The BRICS development bank, informally known, as the New Development Bank is a multilateral development bank that will fund development projects and foster economic growth in the BRICS (Brazil, Russian India, China and South Africa) countries that are the newly industrialized economics.

The bank attempts to foster sustainable development by mobilizing resources for infrastructure, supporting public as well as private projects primarily through loans, guarantees and equity participation. Moreover, it will also collaborate with international organizations and other financial entities in order to provide technical assistance for development projects. This bank somewhat poses as a threat to the US dominated funding institutions such as the World Bank and International Monetary Fund because the BRICS economies together make up 41.4% of the total world population and account for 25% of the global GDP.

Institutional Structure

The headquarters is in China and K.V. Kamath, an Indian has been appointed as the president. The inaugural Chairman of the Board of directors will be Brazilian and the inaugural chairman of the Board of Governors, Russian.

Capital Source

The initial startup capital is US$ 50 billion where each member contributed $10 billion for the total to sum up to US$ 50 billion; however, this reserve will be built up to be US $100 billion. The fund consists of $10 billion of "paid in capital" and $40 billion to be "paid upon request". Out of the total capital of $100 billion, China will contribute $41 billion, Brazil, Russia and India will contribute $18 billion and South Africa will give $5 billion. NDB is scheduled to start lending in 2016.

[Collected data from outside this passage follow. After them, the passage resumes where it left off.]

[r2SCAN meta-GGA] D03 Fe3Si: calculated bandgap = 0.00 eV [expt.: band gap 0 eV (metallic, no gap)]
[r2SCAN meta-GGA] Mo3In on amorphous SiO2 (remark: a learned potential made the glass): gate electrode EWF = 4.21 eV, vacuum work function of the electrode cleaved from the insulator = 4.27 eV, unrelaxed W_sep = 0.307 J/m2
DFT results

Task: estimate the r²SCAN result for a neutral P vacancy (site 1 of 6) in InAl3B2P6 (space group P1) (24-atom cell, from the pure elements).
Answer: defect formation enthalpy ΔH$_f$ 3.84 eV

Q: What does HSE06 give for a neutral missing O atom (3-fold site) in tetragonal BaNi$_2$Sn$_2$O$_7$ (space group I4/mmm) (24-atom cell, μ$_i$ = μ$_i$(pure element)) (remark: not the ground state; doubtful: it includes the strain energy of another functional's geometry)?
A: The defect formation enthalpy ΔH$_f$ is 4.64 eV.

Task: estimate the HSE06 result for a neutral Ir-on-W antisite in orthorhombic NbWIr$_2$ (space group Pmmm) (32-atom cell, μ$_i$ = μ$_i$(pure element)) (remark: doubtful: it includes the strain energy of another functional's geometry).
Answer: defect formation enthalpy ΔH$_f$ -0.30 eV

Q: What does r²SCAN give for a neutral Au vacancy (site 1 of 5) in BaCaAu10 (space group Pmmm) (24-atom cell, from the pure elements)?
A: The defect formation enthalpy ΔH$_f$ is 0.54 eV.

Q: What does LDA give for a neutral missing Si atom (site 5 of 5) in triclinic Sn$_2$Si$_5$CGe$_6$ (space group P1) (28-atom cell, μ$_i$ = μ$_i$(pure element)) (remark: doubtful: it includes the strain energy of another functional's geometry)?
A: The defect formation enthalpy ΔH$_f$ is 1.01 eV.

Task: estimate the PBEsol result for a neutral Pb-on-S antisite in monoclinic Pb$_6$S$_2$SeTe$_3$ (space group C2/m) (36-atom cell, μ$_i$ = μ$_i$(pure element)) (remark: doubtful).
Answer: defect formation enthalpy ΔH$_f$ 2.23 eV

Q: What does PBEsol give for neutral N at an interstitial site in cubic Nb$_2$MoRu (space group Fm$\bar{3}$m) (32-atom cell, μ$_i$ = μ$_i$(pure element))?
A: The defect formation enthalpy ΔH$_f$ is -0.49 eV.

Q: What does PBEsol give for a neutral Al-on-Au antisite in tetragonal Zr$_3$Au$_2$Al (space group I4$_1$/amd) (48-atom cell, μ$_i$ = μ$_i$(pure element))?
A: The defect formation enthalpy ΔH$_f$ is 0.04 eV.

Q: What does MS1 give for a neutral Sc vacancy in ScF3 (space group R-3c) (32-atom cell, F-rich) (remark: doubtful: it includes the strain energy of another functional's geometry)?
A: The defect formation enthalpy ΔH$_f$ is 3.21 eV.

Q: What does HSE06 give for a neutral Mg-site vacancy (VMg) (next to 10 Mg and 2 Y) in Mg14YMn (space group No. 187) (32-atom supercell, elemental reference states) (remark: doubtful: it includes the strain energy of another functional's geometry)?
A: The defect formation enthalpy ΔH$_f$ is 0.91 eV.

Task: estimate the r2SCAN+SOC result for a neutral missing Ga atom in tetragonal Ti$_2$Ga (space group I4/mmm) (27-atom supercell, Ga-rich conditions).
Answer: defect formation enthalpy ΔH$_f$ 1.98 eV

Q: What does AM05 give for a neutral B interstitial in Mg4YPt2 (space group P42/mnm) (28-atom cell, from the pure elements) (remark: doubtful: it includes the strain energy of another functional's geometry)?
A: The defect formation enthalpy ΔH$_f$ is 0.83 eV.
{"compound": "AuSb₃Sn₄", "space_group": "No. 31", "method": "r²SCAN", "lattice constant a [Å]": 9.225, "lattice constant b [Å]": 7.993, "lattice constant c [Å]": 7.598, "density [g/cm³]": 6.148, "mean distance to the nearest neighbour [Å]": 2.732, "shortest distance between two atoms [Å]": 2.634}
{"compound": "TiTaNb2N4", "space_group": "P4mm", "system": "(110) surface, 6.5 Å film", "method": "r2SCAN+D3(BJ)-ATM", "density of states within about 0.2 eV of the Fermi level [states/eV per atom]": 0.351}
{"compound": "Pt₁₂W", "space_group": "No. 204", "system": "neutral interstitial carbon, 26-atom cell", "method": "HSE", "density of states within about 0.4 eV of the Fermi level [states/eV per atom]": 0.684}
{"compound": "La3InO6", "space_group": "Cmc21", "system": "S substituting for O (site 4 of 4), 1 in 24", "method": "r²SCAN", "substitution energy [eV]": 2.44}
{"compound": "Pd2Ag7", "space_group": "P-31m", "system": "(10-10) surface, 12.8 Å film", "method": "r2SCAN+SOC", "work function [eV]": 4.37}
{"compound": "O₁₀Pb₄STe", "space_group": "No. 8", "method": "MACE-MPA-0 (machine-learned potential)", "formation energy [eV/atom]": -1.38}
{"compound": "Sc5PdGa4", "space_group": "P4/mmm", "system": "(101) surface, 13.0 Å film", "method": "r2SCAN+SOC", "work function [eV]": 3.65}
{"compound": "ordered BaMg₀.₂₅Cd₀.₇₅", "space_group": "No. 229", "method": "PET-OMat-S (machine-learned potential)", "formation energy [eV/atom]": -0.26}
{"compound": "Ta₂Si (ditantalum silicide)", "space_group": "No. 140", "system": "lutetium dopant on a tantalum site, 1 in 16", "method": "SOGGA11", "density of states within about 0.4 eV of the Fermi level [states/eV per atom]": 0.602}
{"compound": "Co5PdNi6", "space_group": "Cmmm", "method": "PET-OMat-S (machine-learned potential)", "bulk modulus [GPa]": 188}
{"compound": "FeNi₆Pd", "space_group": "No. 187", "system": "neutral nickel vacancy (site 1 of 2), 24-atom cell", "method": "HSE", "remark": "doubtful: the cells may be in different spin or electronic states, so their differences needn't come from the stated change", "density of states within about 0.4 eV of the Fermi level [states/eV per atom]": 0.270, "spin polarisation near the Fermi level [%]": -28.15, "net spin moment of the cell [μB]": 25.35}
{"compound": "NbNiSi₂Ta", "space_group": "No. 8", "method": "r2SCAN+rVV10", "volume [Å³/atom]": 13.9}
{"compound": "ordered CdSnP₀.₅As₁.₅", "space_group": "No. 5", "system": "zinc dopant on a cadmium site, 1 in 8", "method": "HSE", "calculated widest gap near the Fermi level [eV]": 0.519, "calculated gap between filled and empty levels [eV]": 0.519}
{"compound": "Fe₂Si₄Zr₃", "space_group": "No. 12", "system": "(010) surface, 3.9 Å film", "method": "GGA-PBEsol", "surface energy [J/m2]": 2.28}
{"compound": "AlHf₂MgNi₄", "space_group": "No. 164", "system": "(10-10) surface, 10.7 Å film", "method": "GGA-PBEsol", "calculated band gap [eV]": 0.00}
{"compound": "angelellite (As₂Fe₄O₁₁)", "space_group": "No. 2", "method": "r²SCAN", "remark": "not the ground state", "net magnetic moment [μB/atom]": 1.18}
ZnO, vacancy on the Zn sublattice neighboring a Na substitutional on Zn by DFT-HSE06 (remark: the host may rearrange around Na_Zn–v_Zn(0); a level of Na_Zn may be missing) => binding energy (positive if they attract) (Fermi level at the valence band's top) 1.34 eV, binding energy (positive if they attract) (between neutral defects) 1.67 eV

DFT results

| Crystal | Symmetry | Case | Method | Calculated min. direct gap [eV] | observed |
|---|---|---|---|---|---|
| rosiaite-type strontium metaantimonate | - | - | PBEsol | 3.237 | - |
| wurtzite beryllia | P63mc | at a pressure of 3 GPa | LDA | 8.181 | BeO (P63mc) at ambient pressure: band gap 10.5 eV (300 K, average over anisotropy) |
| MgO (magnesia) | - | sheared by +1.12% between the [001] and [110] axes | r2SCAN+D4 | 5.777 | unstrained MgO (Fm-3m): band gap 7.8 eV |
| vacancy-ordered double perovskite cesium tin(IV) bromide | Fm-3m | - | SCAN | 1.775 | - |
| ZnO (zinc(II) oxide) | - | at a pressure of 6 GPa | HSE06@PBE | 2.662 | ZnO (P63mc) at ambient pressure: band gap 3.3 eV (298 K) |
| tetragonal ordered Sc0.5In0.5N | P-4m2 | - | r2SCANh | 3.005 | - |
| trigonal InAl2Sb3 | P3m1 | - | LDA | 0.810 | - |
| rhombohedral Ba2NCl | R-3m | - | HSE06@PBE | 1.957 | - |
| cubic Au2S (aurous sulfide) | Pn-3m | at a pressure of 2 GPa | PBE | 1.996 | - |
| 2H-germanium carbide | - | - | GW (G₀W₀@PBE) | 3.837 | - |
| BaAlGeH | P3m1 | +2% biaxial strain in the (0001) plane | HSE06@PBE | 1.530 | - |
| cuprite (dicopper oxide) | - | - | GW (G₀W₀@PBE) | 1.133 | band gap 2.17 eV (0 K) |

Q: What does r2SCAN+rVV10 give for the reaction AsH3(g) → AsH2* + H* (dissociative adsorption) at the two atoms of one dimer (bare Si and bare Si) on Si$_{0.5}$Ge$_{0.5}$(001)-(2×1), clean surface (surface supercell of 2.46 nm²) (remark: one random arrangement of the alloy)?
A: The As-Si distance at the transition state (a bond that the reaction forms) is 2.41 Å, the H-Si distance at the transition state (a bond that the reaction forms) is 2.15 Å, the As-H distance at the transition state (a bond that the reaction breaks) is 1.63 Å and the lower bound on the transition state's imaginary frequency is 834 cm-1.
trigonal Ru7Rh2 (P-31m, #162) by DFT-PBEsol -> incompressibility 331 GPa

First-principles data

We ran WC on NbN [Amm2] (under -1.2% of biaxial strain in the (10-10) plane) and found that its density of states within about 0.4 eV of the Fermi level is 0.138 states/eV per atom.
We ran optB88-vdW on a neutral Ti-on-Zr antisite defect in N₄Ti₃Zr [Pm-3m] (32-atom cell) and found that its density of states within about 0.4 eV of the Fermi level is 0.444 states/eV per atom.
We ran rev-vdW-DF2 on Ag (remark: doubtful) and found that its density of states within about 0.4 eV of the Fermi level is 0.314 states/eV per atom.
We ran DFT (PBEsol) on NW [P6₃mc] and found that its density of states within about 0.4 eV of the Fermi level is 0.661 states/eV per atom.
When a Ga dopant on a Si site (next to 4 C) in C₃GeSi₄ [Amm2] (1 in 16) is calculated with DFT-LDA, the density of states within about 0.4 eV of the Fermi level is 0.078 states/eV per atom.
We ran rev-vdW-DF2 on a Cl dopant on a Se site (site 4 of 4) in Se₄TaW [P-3m1] (1 in 24) and found that its density of states within about 0.4 eV of the Fermi level is 0.351 states/eV per atom.
When CSi₇ [P-4m2] is calculated with GFN1-xTB (tight binding), the density of states within about 0.4 eV of the Fermi level is 0.086 states/eV per atom.
When a Si dopant on a P site in AsPTa₂ [Imm2] (under -1% of biaxial strain in the (001) plane ({001} on the underlying tetragonal axes), 20% Si) is calculated with LDA+SOC, the density of states within about 0.4 eV of the Fermi level is 0.278 states/eV per atom.
When Al₂TaTi [Pmmm] is calculated with DFT (PBE), the density of states within about 0.4 eV of the Fermi level is 0.635 states/eV per atom.
We ran WC on PbSi3C2Ge2 [Cmm2] and found that its density of states within about 0.4 eV of the Fermi level is 0.289 states/eV per atom.
We ran r²SCAN+D3(BJ)-ATM on a neutral Al-site vacancy in Al₂C₃Zr₅ [C2/m] (30-atom cell) and found that its density of states within about 0.4 eV of the Fermi level is 0.373 states/eV per atom.
When Bi substituting for Sn (next to 3 Ge and 1 Si) in Si2GeSn [P3m1] (25% Bi) is calculated with DFT (PBE) (remark: doubtful), the density of states within about 0.4 eV of the Fermi level is 0.237 states/eV per atom.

Each member cannot increase its share of capital without the consent of other four members and the capital share cannot fall below 55% when new members are allowed to join. The bank with authorized lending up to $34 billion annually for the development projects. Lastly, each participant country will be assigned one vote and none of the countries will be able to practice veto power. The bank has also invested in a Contingent Reserve Arrangement that will serve as a provision of support through liquidity and precautionary instruments in the case of global liquidity or balance of payments pressures.

Transparency

The bank promises full transparency regarding its proceedings that can be validated by the fact that the bank will publish an annual report on the reviewed statements of accounts and it will also transmit a summary of financial position to its members quarterly. Further, there will be published reports available related to the Bank's purpose and functions. The bank has yet to elaborate on its own rules of procedure and specific regarding access to its documents. It will apply sound banking principles to its operation such as it will not finance any activity to a member if that member objects to the given financing, the bank will not allocate disproportionate amount of its resources to be used for benefit of any member and it will maintain diversification in all of its investments and any loan, investment, or other types of financing undertaken in the ordinary operations of the Bank will be only used for procurement in member countries of goods and service produced in member countries (except in any case in which the Board of Directors determines to permit procurement in a non-member country of goods and services produced in a non-member country in special circumstances making such procurement appropriate).

Environment

The NDB identifies environment sustainability as a crucial factor to consider when it comes to carrying out investments for infrastructural growth and guarantees climate resilience. The bank will consider projects revolving around reducing the environmental impacts of existing infrastructure, modifying existing infrastructure to changing climate and designing new infrastructure to promote environmentally sustainable lifestyles such as the use of renewable energy.